In the problem about swapping two letters in string A to match string B, what string results from swapping at indices 0 and 2 in "abcd"?

• **Selected text**
+ + + +
Given two strings A and B of lowercase letters, return true if you can swap two letters in A so the result is equal to B, otherwise, return false.

Swapping letters is defined as taking two indices i and j (0-indexed) such that i != j and swapping the characters at A[i] and A[j]. For example, swapping at indices 0 and 2 in "abcd" results in "cbad".

Example 1:

Input: A = "ab", B = "ba"
Output: true
Explanation: You can swap A[0] = 'a' and A[1] = 'b' to get "ba", which is equal to B.

Example 2:

Input: A = "ab", B = "ab"
Output: false
Explanation: The only letters you can swap are A[0] = 'a' and A[1] = 'b', which results in "ba" != B.

Example 3:

Input: A = "aa", B = "aa"
Output: true
Explanation: You can swap A[0] = 'a' and A[1] = 'a' to get "aa", which is equal to B.

Example 4:

Input: A = "aaaaaaabc", B = "aaaaaaacb"
Output: true

Example 5:

Input: A = "", B = "aa"
Output: false

Constraints:

0 <= A.length <= 20000
0 <= B.length <= 20000
A and B consist of lowercase letters.

Solution

Time complexity : O(n)
Space complexity : O(1)

class Solution {
public:
    bool buddyStrings(string A, string B) {
        if (A.size() != B.size()) return false;
        int a_cnt[26] = {0}, b_cnt[26] = {0};
        int diff = 0;
        for (int i=0; i<A.size(); ++i) {
            if (A[i]!=B[i] && ++diff>2) return false;
            ++a_cnt[A[i]-'a'];
            ++b_cnt[B[i]-'a'];
        }
        for (int i=0; i<26; ++i) {
            if (0==diff && a_cnt[i]>1) return true;
            if (a_cnt[i] != b_cnt[i]) return false;
        }
        return 2 == diff;
    }
};

根據題目表示，buddy string的性質為：

長度相同。
不相同之處為2，且各字母出現的頻率相同。
不相同之處為0，有其中一字母出現的頻率為2以上。

先比較長度。
統計不相同之處和各字母出現頻率。
檢查各字母出現的頻率。
檢查不相同之處。
+ + + +
• **The data**
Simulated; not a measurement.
{"property": "XPS core-level shifts at a defect", "host": "monoclinic HfO₂", "formula": "HfO2", "space_group": "P2_1/c", "defect": "a vacancy of O next to a vacancy of O", "symbol": "v_O–v_O(0)", "charge": 0, "series": ["Core-level shifts of the host's atoms around native defects in monoclinic HfO₂"], "method": "Every value is calculated by DFT, and not measured, in the plane-wave PAW program VASP 6.6.1. The cell has 144 sites, on a lattice from r²SCAN in our DFT code, with one mean-value k-point, a cutoff of 410 eV and the PAW files Hf_sv_GW and O. The start is the lowest state of this charge in an earlier search of many sites, shapes and spins, in r²SCAN and HSE06. Its relaxation is in the meta-GGA r²SCAN, as a closed shell. That state's bonds, charges and core levels are used to choose at most three atoms, within 5.5 Å of the defect. On that structure, r²SCAN, the screened hybrid HSE06 and the GGA PBEsol give each one's binding energy as the difference of two total energies (ΔSCF), without and with a whole core hole. Its electron leaves the cell, the valence electrons relax, and the atoms and the other core electrons are held. The hole has no spin, and there is no spin–orbit coupling. Such an energy holds a constant of the PAW file, so only its shift is given, from a reference in the same supercell. Our own code aligns each cell with the perfect one by its far atoms' core levels, and takes out the potential of a charged defect's images, as Kumagai and Oba's point charges (Phys. Rev. B 89, 195205) in the crystal's calculated static permittivity. Bader charges are from critic2. The warm-ups start from neutral atoms' density, which in a charged cell draws a harmless warning from VASP's mixer (BRMIX).", "definitions": "A positive shift is to a higher binding energy. It's that between two peaks of one sample, with one Fermi level, in the limit of few defects. A defect that moves the Fermi level also moves all the peaks together, which isn't counted. A charged defect's own potential is counted, with no screening by free carriers or by a nearby defect of the other sign. The initial-state part is from the Kohn–Sham core level in the ground state, and the screening part is the rest, which is negative where the electrons screen the hole better than at the reference. The final state is the one that an SCF with a closed shell reached, and there are no satellites, widths or intensities. Few atoms lie beside a dilute defect, so a shift doesn't show that its peak could be seen. A small v is a vacancy.", "lab_check": "This method missed its lab check, whose mark was a mean miss of 25%. On 36 shifts of a host's atom with one or two known bonds changed, r²SCAN's mean miss was 0.63 eV, or 56% of the measured shifts' mean size (59% in HSE06 and 52% in PBEsol). Of the 34 that were measured at 0.3 eV or more, it gave 33 the right sign and 1 almost no shift, but it gave the smaller shift of Si–H in silicon the wrong sign. All are lines of O, C, Si, Ge or As, so no metal's line was checked, and none was measured at a lone defect in a bulk crystal. They are of the same bond at a surface, at an interface or in a film, where its strain, screening and charge differ. Our shift was too large in 13 of the 14 where our defect was charged (mostly O–H), and too small in 15 of the 22 where it was neutral. On 6 shifts between two forms of a guest, mostly in heavily doped or implanted samples, r²SCAN's mean miss was 2.55 eV (89%), with every sign right. Most of that miss is from two shifts in SiO₂ between forms of opposite charge, which it made about 2.5 times too large.", "known_error": "In our tests in r²SCAN, a cell about twice as large moved 35 shifts at 16 charged defects by a mean 0.02 eV (1.5% of their mean size) and at most 0.08, and 12 shifts at 6 neutral ones by a mean 0.04 eV (6%) and at most 0.15, at a deep defect in silicon. A cutoff of 600 eV with harder PAW files for the light elements moved 20 shifts by a mean 0.01 eV (0.7%). Like atoms' core levels in the perfect cells differ by up to 0.04 eV, and mostly by under 0.01, so a shift of under 0.1 eV means little. Searching 61 defects again, with three times the random moves, found a lower state at 7 of their 183 stable charges (4%).", "notes": ["Any electrons in the empty site are counted in its neighbours' Bader charges, and can be shared out unevenly among like atoms, so only their sum is reliable.", "In our tests on a few gas molecules, this PAW file for Hf, with its frozen core, made Hf 4f shifts from the HfO₂ molecule's line about 0.3 eV (19%) larger than all-electron ΔSCF's in PySCF."], "lines": [{"line": "Hf 4f", "atom": "Hf4", "which": "the Hf whose bonds the defect changes most, or one of several such, which is on or near a site of its own, 2.2 Å from the nearest part of the defect", "neighbours_in_r²SCAN": "5 O at 2.04 to 2.21 Å", "Bader_charge_in_r²SCAN_e": 1.85, "against": "the line of Hf in the perfect crystal", "shift_eV": {"r²SCAN": -1.01, "HSE06": -1.03, "PBEsol": -0.87}, "agreement_between_methods": "The three methods agree on the sign. They span 0.16 eV, or 16% of their mean size.", "parts_in_r²SCAN_eV": {"initial_state": -0.41, "screening": -0.6}, "alignment_and_images_included_in_r²SCAN_eV": -0.08, "reference_sites_in_r²SCAN": [{"neighbours": "7 O at 2.04 to 2.25 Å", "Bader_charge_e": 2.65}]}, {"line": "O 1s", "atom": "O8", "which": "of the O at and around the defect, the one with the largest initial-state shift, which is on or near a site of its own, 2.5 Å from the nearest part of the defect", "neighbours_in_r²SCAN": "4 Hf at 2.11 to 2.29 Å", "Bader_charge_in_r²SCAN_e": -1.37, "against": "the line of O on the same kind of site in the perfect crystal", "shift_eV": {"r²SCAN": 0.06, "HSE06": 0.04, "PBEsol": 0.06}, "shift_from_the_mean_line_of_all_its_sites_eV": {"r²SCAN": 0.3, "HSE06": 0.3, "PBEsol": 0.3}, "agreement_between_methods": "The three methods agree that it's within 0.1 eV of zero. They span 0.02 eV.", "parts_in_r²SCAN_eV": {"initial_state": 0.19, "screening": -0.13}, "alignment_and_images_included_in_r²SCAN_eV": -0.08, "reference_sites_in_r²SCAN": [{"is_this_atom's": true, "share": 0.5, "neighbours": "4 Hf at 2.14 to 2.25 Å", "Bader_charge_e": -1.35, "shift_from_the_mean_eV": 0.24}, {"share": 0.5, "neighbours": "3 Hf at 2.04 to 2.14 Å", "Bader_charge_e": -1.29, "shift_from_the_mean_eV": -0.24}]}], "structure_in_r²SCAN": {"shape": "A 4-fold site of O is empty. A 4-fold site of O is empty. The two empty sites are 2.73 Å apart. The empty site of O is of kind 1 of 2, which has 4 Hf at 2.14 to 2.25 Å in the perfect crystal. The empty site of O is of kind 1 of 2, which has 4 Hf at 2.14 to 2.25 Å in the perfect crystal.", "largest_force_eV_per_Å": 0.03, "triplet_above_the_closed_shell_at_this_structure_and_k_point_eV": 1.3, "nearest_and_most_shifted_atoms": {"columns": "atom, x, y and z (Å from the defect's middle), Bader charge (e), and initial-state shift (eV; Hf 4f and O 1s) from its own site in the perfect crystal, or for one of the defect's own atoms from its reference", "rows": ["Hf1 0.878 2.808 1.523 +2.39 -0.10", "Hf2 -0.878 -2.808 -1.523 +2.39 -0.10", "Hf3 -1.321 0.239 1.094 +1.85 -0.41", "Hf4 1.322 -0.239 -1.094 +1.85 -0.41", "Hf5 0.901 -2.368 1.505 +2.44 -0.31", "Hf6 -0.901 2.368 -1.505 +2.44 -0.31", "O7 -0.217 3.791 -0.101 -1.37 +0.19", "O8 0.217 -3.792 0.101 -1.37 +0.19", "O9 2.068 -0.881 0.789 -1.32 +0.08", "O10 -2.069 0.881 -0.790 -1.32 +0.08", "O11 -0.665 -1.269 2.441 -1.37 +0.05", "O12 0.666 1.268 -2.442 -1.37 +0.05", "O13 -0.183 1.255 2.692 -1.37 +0.12", "O14 0.183 -1.255 -2.692 -1.37 +0.12", "O15 2.591 1.710 1.808 -1.30 +0.00", "O16 -2.590 -1.710 -1.809 -1.30 +0.00"]}, "primitive_cell_Å": ["5.1136 0.0000 -0.0068", "0.0000 5.1816 0.0000", "-0.8647 0.0000 5.2237"], "supercell_matrix": [[-1, 2, -1], [1, 2, 1], [2, -1, -1]], "nearest_image_Å": 12.4}, "run_times": ["r²SCAN relaxation in VASP, with core levels and a triplet's single point (142 atoms): 559 s on 16 vCPUs (AMD EPYC).", "r²SCAN relaxation of the perfect cell in VASP, with core levels and Bader charges (144 atoms): 341 s on 16 vCPUs (AMD EPYC).", "r²SCAN single point in VASP, and its Bader charges in critic2, 2 runs (142 to 144 atoms): 265 to 274 s each on 16 vCPUs (AMD EPYC, Intel Xeon).", "r²SCAN single points without a core hole and with each, in VASP, from a semilocal warm-up, 3 runs (142 to 144 atoms): 580 to 929 s each on 16 vCPUs (AMD EPYC, Intel Xeon).", "r²SCAN single point without a core hole, in VASP, from a semilocal warm-up (144 atoms): 222 s on 16 vCPUs (AMD EPYC).", "HSE06 single point without a core hole, in VASP, from a semilocal warm-up, 2 runs (142 to 144 atoms): 1,096 to 2,096 s each on 16 vCPUs (AMD EPYC, Intel Xeon).", "HSE06 single point with a core hole, in VASP, from a semilocal warm-up, 5 runs (142 to 144 atoms): 1,254 to 1,969 s each on 16 vCPUs (AMD EPYC, Intel Xeon).", "PBEsol single points without a core hole and with each, in VASP, from a semilocal warm-up, 3 runs (142 to 144 atoms): 262 to 549 s each on 16 vCPUs (AMD EPYC, Intel Xeon).", "PBEsol single point without a core hole, in VASP, from a semilocal warm-up (144 atoms): 222 s on 16 vCPUs (AMD EPYC)."]}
+ + + +
• **Answer space**
"cbad"